You tell the AFL-CIO that you would want a union to represent you, yet you knife unions in the back. Do you really think these same folks are going to give you their money, their energy, and their time, and their votes after suffering such an injury? Get real! Paul Krugman was awarded a Nobel Prize for Economics, and he clearly takes the position that “when America had a strong middle class, it also had a strong union movement.” A strong middle class is considered vital to economic growth, and the lack of such is seen by many economists as the reason why the economy refuses to reverse direction.
For some reason, spitting in your supporters’ faces seems to be something you do. I’m amazed that the Nobel Peace Prize you were awarded wasn’t recalled once you gave your “acceptance” speech justifying making war. But having a Nobel Prize yourself should mean that you understand what it represents, that you are considered very knowledgeable and active in support of the cause for which it was given. You should be listening to those who have them as well.
One such is Edmund S. Phelps, who was the 2006 Nobel Laureate in Economics. I don’t agree with everything he proposes, but I find his suggestions a good place to begin the work you have put off since you were elected in November of 2008.
Phelps decries “state-run” entities and implies that corporations are treated like the enemy by your White House (has he been ignoring how you have been BP’s lackey for the last three months???). He’s right that business needs to feel confident that they aren’t alone in investing in the future, but all of the opportunities he wants business to have they already do. They just have no one leading them to the opportunities you are shipping offshore as fast as you can fund them with our tax dollars.

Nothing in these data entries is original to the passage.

formula	symmetry	system	method	remark	result
HfCs2O3	Cmc21, #36	-	ML-DFT (r2SCAN)	-	formation energy -2.67 eV/atom
AlSb	P63mc, #186	-	ML-DFT (r2SCAN)	-	static dielectric constant 11.6
largely disordered CaCr on amorphous ZrO2 with 7 O/nm² between them	-	-	ML-DFT (r2SCAN)	a learned potential made the glass	unrelaxed work of separation 3.37 J/m²
H19C23I2ClO5	P3, #143	-	ML-r2SCAN+rVV10	-	formation energy -0.15 eV/atom
MgAl2Se4(0001) on Si(110)	-	-	ML-r2SCAN+rVV10 with HSE06 band edges	-	valence offset (film less substrate) -0.24 eV
WNi4/InGaAs2(001)	-	-	ML-r2SCAN with HSE06 band edges	this method failed a lab check	electron barrier 0.03 eV
Fe(110) coating on wurtzite-structured BeO(10−10)	-	-	ML-r2SCAN+rVV10	this method failed a lab check	work of separation 1.09 J/m²
BaRbSi2	Fd-3m, #227	(110) facet	ML-DFT (r2SCAN)	-	surface energy 0.38 J/m2
PbTiO3/SrSn0.5Zr0.5O3 heterostructure (substrate: NaNbO3(001))	-	-	an ML model of a dielectric-dependent hybrid with spin–orbit coupling	this method failed a lab check	electron barrier from the first layer into the second 2.76 eV
Rh3Ir2In4Zn16Mg8	P-6, #174	-	ML-DFT (r2SCAN)	-	predicted band gap 0.00 eV
Ag(111)/Na3OCl(100) stack	-	-	ML-r2SCAN+rVV10 with HSE06 band edges	this method failed a lab check	electron barrier 1.12 eV
double-layer PdO2	-	-	ML-r2SCAN+rVV10	this method failed a lab check	work of separation 0.384 J/m²
melt-quenched amorphous (Y2O3)0.408(SiO2)0.592	-	-	ML-r2SCAN with HSE06's shift	a learned potential made the glass; this method failed a lab check	predicted Tauc gap 6.11 eV
Ga0.875In0.125As/Al0.75In0.25As heterostructure (substrate: In0.875Al0.125As(001))	-	-	ML-HSE06 with spin–orbit coupling	this method failed a lab check	electron barrier from the first layer into the second 0.77 eV
CoMnFeS4	Imma	-	ML-r2SCAN, quasi-harmonic to first order	-	mean linear thermal expansion at 300 K by r2SCAN 10.2 10⁻⁶/K
SrK2V4O12	P4/nbm	K and Sr on each other's sites, charge: 0	ML-DFT (r2SCAN)	-	energy to exchange two nearby atoms 1.27 eV
SrTeSe2	Cmc21, #36	-	ML-hybrid DFT (HSE06)	-	electronic permittivity 9.6
a-Si0.6Tb0.4O1.8–1L MoTe2 interface	-	-	ML-r2SCAN with hybrid band edges	a learned potential made the glass; this method failed a lab check; 4f levels left out	electron barrier 2.23 eV
ZrGe/SiGe(110)	-	-	ML-DFT (r2SCAN)	-	interface energy 1.11 J/m²
Sn12Ge11TeO48	P2/m	-	ML-DFT (r2SCAN)	-	predicted band gap 0.69 eV
Hg3AuBO5	P2, #3	-	ML-r2SCAN+rVV10	-	predicted band gap 1.20 eV
GaSCl	P-3m1	-	ML-r2SCAN+D4	-	bulk modulus 23.4 GPa
Be2B2O5	P21	-	ML-r2SCAN+rVV10	-	predicted band gap 7.71 eV
CaMg2/AlGaSb2(001)	-	-	ML-DFT (r2SCAN)	-	interface energy -0.85 J/m²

But let’s look at Phelps’ ideas that I feel we can work with. He wants to create “a First National Bank of Innovation” -which he defines as “a state-sponsored network of merchant banks”- to invest in innovative projects. This would be instrumental in the installation of the green power generation and national high-speed Internet connection projects you proposed as a candidate. He also advocates exempting start-ups from corporate income taxes, which I can accept with sufficient oversight that this won’t be abused by existing enterprises, and wants firms who hire low-wage workers into newly created jobs to receive tax credits. Let’s also exempt these lower-wage workers from their taxes. That one is my idea.
Phelps also wants to see executive compensation tied to longer-term performance-based standards, and to install guidelines on how fund managers’ compensation is determined via the increased value of their stock picks instead of their successful marketability. Putting some kind of control and imposing some kind of responsibility upon the American executive is vital to the success of any economic correction if we are to avoid getting back into this sorry situation in the future.
No thanks to Citizens United, the corporate sector is expected to spend huge sums this fall working against you, Barry. You can’t afford voters deciding that you have “the backbone of a worm”. But if you don’t begin standing up for them, and accomplishing things which benefit them, what other conclusion will they be able to draw?